Guernsey’s failure to build enough houses continued last year, monitoring figures show.
In March last year the States agreed that an annual average of 313 additional units of accommodation should be created annually if Guernsey is to meet its housing need.
Monitoring reports for each quarter of 2023 are now published and show that 168 dwellings were completed, a shortfall of 145. All were constructed in the private sector.
The trend has been a stubborn one, in 2022 95 units were finished, in 2021 it was 125 (35 of which were classed as affordable), in 2020 it was 132 (46 affordable) and in 2019 it was 78.
The figures for this year were confirmed by the release of the fourth quarter Island Development Plan monitoring report and come with deputies set to debate whether to remove a requirement for large developments to include an affordable housing element which critics have argued has done much to stall housing building.

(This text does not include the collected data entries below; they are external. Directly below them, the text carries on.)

Calculated properties

triclinic ordered GaP0.5As0.25Sb0.25 (P1, #1), same cell size and shape as In4P2AsSb | PET-OMAD-S (machine-learned potential) | min. optical phonon freq. at Γ (imag. as negative): 62.26 cm^-1
rhombohedral GaBP2 (R3m, #160), -1% [0001] uniaxial strain | rSCAN | atomic volume: 15.9 Å^3/atom
cubic WO3 (Pm-3m, #221), -2% [110] uniaxial strain | PBE (remark: doubtful) | hole eff. mass (directional harmonic avg.): 1.721 m_e
orthorhombic MnCu3 (Cmmm, #65), -1.5% [010] uniaxial strain | PBEsol (remark: not the ground state) | maximum distance from Cu to its first-shell neighbors: 2.601 Å | average transverse strain: 0.645 %
orthorhombic TiMo2Si6 (C222, #21), sheared by +3% between the [010] and [001] axes | PET-MAD-S 1.6 (machine-learned potential) | strain energy: 5.056 meV atom⁻¹ | shear stress: 4.091 GPa
monoclinic Mg5ZnO6 (C2/m, #12), -1.2% (001) biaxial strain | rigid-ion Morse (force field) | strain energy: 2.954 meV atom⁻¹ | average in-plane stress (σxx + σyy)/2 (tensile > 0): -4.304 GPa
cubic Fe3Al (Fm-3m, #225), under 10 GPa | MEAM (force field) (remark: without LO-TO splitting) | ω_max(Γ): 367 cm^-1
orthorhombic FePtPdNi (Cmmm, #65), +1.5% (001) biaxial strain, out-of-plane dimension fixed | PBE | average DOS within approximately ±0.2 eV of the Fermi level: 1.027 states/eV per atom | spin polarisation of the electronic states near the Fermi level: -52.12 % | maximum local spin moment: 3.068 μB | strain energy: 7.749 meV atom⁻¹ | average in-plane stress (σxx + σyy)/2 (tensile > 0): 6.060 GPa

Simulation summary

With HSE06-D3(BJ)//r2SCAN+rVV10 with a CCSD(T) cluster correction, we obtain for the etch step (*O)2SiF2 + HF(g) + HF(g) → (*O)SiF3 + *OH + HF(g) (HF breaking the Si-O back bond, with a second HF as the proton's relay; once the site has reacted with 1 HF) on a-SiO2 slab carrying 1.4 free OH per nm² of surface (at the Si that starts bonded to F at 1.58, F at 1.58, O at 1.59 and O at 1.60 Å, whose 1.60 Å bond breaks, 1.45 nm² cell) (remark: not checked against measurements; a better way to the gas may need less; one patch of a glass that a learned potential made; one site of one small amorphous model; the surface is metastable, as it has a lower form) a desorption energy of the gas-phase product of 0.44 eV.
With DFT (r2SCAN), we obtain for N on O's site in amorphous InGaZnO4 of low density (5.53 g/cm³) (charge 0, with N bonded to Ga at 1.88 Å, Zn at 1.89 Å, In at 2.20 Å) (remark: a learned potential made the glass) an atoms-in-molecules (AIM) charge on that nitrogen atom of -1.18 e.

First-principles data

Task: estimate the PET-OMat-S (machine-learned potential) result for NbHfCN (space group R3m) (remark: without LO-TO splitting).
Answer: highest optical phonon frequency at Γ 623 cm^-1

Q: What does PBEsol give for Ni6FeSb (space group Cmmm) (remark: without LO-TO splitting)?
A: The highest optical phonon frequency at Γ is 294 cm^-1.

Q: What does PBEsol give for dicopper trioxide (space group Fdd2) (remark: without LO-TO splitting)?
A: The highest optical phonon frequency at Γ is 625 cm^-1.

Q: What does MACE-MPA-0+D3(BJ) (machine-learned potential) give for Li₂H₆PtO₆ (space group P3̄) ((0001) in-plane biaxial strain of -0.75%) (remark: without LO-TO splitting)?
A: The highest optical phonon frequency at Γ is 3299 cm^-1.

Q: What does HSE06 give for the Ta-Rh-Ni compound TaRhNi (space group P6₃/mmc) (remark: without LO-TO splitting)?
A: The highest optical phonon frequency at Γ is 276 cm^-1.

Task: estimate the AM05 result for Cs3As (space group Fm-3m) (remark: without LO-TO splitting).
Answer: highest optical phonon frequency at Γ 77 cm^-1

Task: estimate the PBEsol result for germanium carbide (space group R3̄m) ((0001) in-plane biaxial strain of -0.5%) (remark: without LO-TO splitting).
Answer: highest optical phonon frequency at Γ 956 cm^-1

Task: estimate the PET-MAD-S 1.6 (machine-learned potential) result for ordered AlP₀.₈Sb₀.₂ (space group R3m) (remark: without LO-TO splitting).
Answer: highest optical phonon frequency at Γ 462 cm^-1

{"compound": "H-Si(100) surface (2×1, 1 H on each dimer atom)", "system": "etch step (*Si)2(*SiH)Si(CH3) + HCl(g) → (*Si)2SiCl(CH3) + *SiH2 (HCl breaking the Si-Si dimer bond), 1.18 nm² cell", "method": "r²SCAN+rVV10", "length of the newly formed Si–Cl bond in the product [angstrom]": 2.09, "length of the newly formed Si–H bond in the product [angstrom]": 1.48}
DFT results

Compound & System & Theory & Remark & Result \\
\hline
bare, unpassivated ($\bar{1}$11) surface of the monoclinic polymorph of ZrO$_2$ & surface Zr atom (bonded to 5 O, and to Cl of the adsorbate; 0.8 Å below the adsorbate-free surface's top heavy atom) beside reacted AlCl3 (split into AlCl2 (on O and Zr) and Cl (on Zr)), coverage 0.75 per nm² & HSE06 ΔSCF on r²SCAN+rVV10 geometries & its lab check passed, but had no case like this; other products may be lower; less sure for a transition metal in a compound & Zr 3d5/2 binding energy shift relative to the substrate peak -0.02 eV \\
one hydrogen atom introduced into the amorphous Ta$_{36}$Si$_{14}$N$_{50}$ structure & in one cell, at the most stable site, with nearby atoms Ta 1.85, Ta 1.86, N 2.39 Å away, without zero-point energy & RPBE on rescaled r²SCAN geometries & not checked against measurements; a learned potential made the glass & solution energy per atom at the energetically most favourable site, relative to H$_2$(g) -0.57 eV \\
carbon interstitial (C_i) in the vicinity of the SiO$_2$–4H-SiC(11$\bar{2}$0) interface & 4.7 Å into the amorphous SiO2 from interface 1, bonded to 2 O + 1 Si at charge +2, bonded to 1 O + 2 Si at charge -2 & HSE & one site in one model; the defect moves or rebonds away from this site; this method missed its lab check & C$\bar{1}$3 isotropic hyperfine constant (A$_{iso}$) on the maximum-spin atom, charge state +1 186.9 MHz \\
amorphous 1:3:2 indium-gallium-zinc oxide & In atom (neighbours O at 2.06, 2.09, 2.22, 2.36 and 2.42 Å; nearest metal Zn at 2.93 Å; 2.07 Å from the defect) with the most spin in its sphere at an O vacancy (charge +1; the missing O was bonded to 2 In, 1 Ga and 1 Zn; nearest metals In at 2.1 Å, Zn at 2.2 Å, In at 2.4 Å, Ga at 3.0 Å and Zn at 3.1 Å) & HSE06 on r²SCAN geometries & a learned potential made the glass; this form is never the stable one in HSE06 & N$_s$↑ − N$_s$↓ in the atom's PAW sphere 0.093 electrons; p spin population ρ$_p$ inside the atom's PAW sphere 0.048 electrons; on-site d spin population (PAW sphere) 0.009 electrons \\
Calculated properties

Formula; Space group; Case; Functional; Remark; Result
Be/O co-doped Al0.67Sc0.33N (4.17% Be on metal sites, 4.17% O on anion sites) constrained to the flat-layered hexagonal geometry; -; fully relaxed, single Al30Sc16Be2N46O2 SQS; r2SCAN+rVV10; -; "effective CN of N 4.5; mean bond length at N sites 1.999 angstrom; effective CN of O 3.7; mean bond length at O sites 1.998 angstrom"
Sc-doped antipolar orthorhombic Pbca Hf0.5Zr0.5O2 with 6.25% Sc on the cation sites and 1.56% charge-compensating O vacancies on the O sites; -; on a (001) polar-phase template at -3% epitaxial strain, in its own energetically favored orientation, one Hf15Zr15Sc2O63 quasirandom configuration; DFT (LDA); not checked against measurements; ΔE vs. polar Pca21 film -87.2 meV per formula unit
β-Si3N4; P63/m; interstitial H, net spin 1 μB at charge 0 and 0 μB at charge -1, in a metastable form at charge 0; DFT-HSE06; "one charge is never the lowest (negative U); such values missed their lab check"; PL band width W(0 K) for electron capture by the 0 state 0.83 eV
perovskite CaTiO3 with 1 Sn for Ti in 8 formula units; -; stress-free, space group P1; HSE06 on r2SCAN+rVV10 geometries; not checked against measurements; computed E_gap 4.10 eV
Calculated properties

Fe3CoNi2Zn2N2 [No. 69]
functional: GGA-PBEsol
mean density of states in a window of roughly ±0.4 eV centred on E_F: 0.898 states/eV per atom
spin polarisation of the electronic states near the Fermi level: -26.75 %
shear modulus (VRH average): 88.61 GPa
Young's modulus E in the Hill approximation: 229.4 GPa
highest Gamma-point phonon wavenumber of the calculated cell: 727.2 1/cm
maximum local spin moment: 1.684 μ_B

VMo3Cu4Al4 [No. 107], external pressure of 8 GPa
functional: LDA
mean density of states in a window of roughly ±0.4 eV centred on E_F: 0.488 states/eV per atom

Zr8TaW [No. 2]
functional: GGA-PBEsol
mean density of states in a window of roughly ±0.4 eV centred on E_F: 1.384 states/eV per atom
shear modulus (VRH average): 33.83 GPa
Young's modulus E in the Hill approximation: 91.58 GPa
highest Gamma-point phonon wavenumber of the calculated cell: 187.0 1/cm
Poisson's ratio (Hill): 0.353
longitudinal wave speed c_L in a polycrystal: 4.144 km/s

SrAgIBr5 [No. 1]
functional: LDA
mean density of states in a window of roughly ±0.4 eV centred on E_F: 0.389 states/eV per atom
mixing energy relative to SrAgBr6 and SrAgI6 in the P-1 structure: 27.04 meV per atom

The monitoring reports primary purpose is to ensure there are enough housing permissions in the pipeline to meet the number of additional accommodation units that should be created each year, known officially as the States Strategic Housing Indicator.
In Q4 of 2023 there were 619 dwellings in the pipeline, which is within the 562-690 target range, made up of applications that had been given full planning permission but work had not yet started, outline planning permissions and units being built.
Full planning permissions were granted for 78 additional dwellings on 37 sites in the last three months of 2023.
The latest was for 19 units to be built at the rear of Le Four Banal, Route Militaire.
The approvals were split with 47 dwellings in Main Centres around Town and the Bridge, 19 in Local Centres like Cobo and St Martins and 12 outside of these areas.
Nine permissions were for greenfield sites.
Building work began on only 14 dwellings.
The Island Development Plan identified 15 sites for major housing development.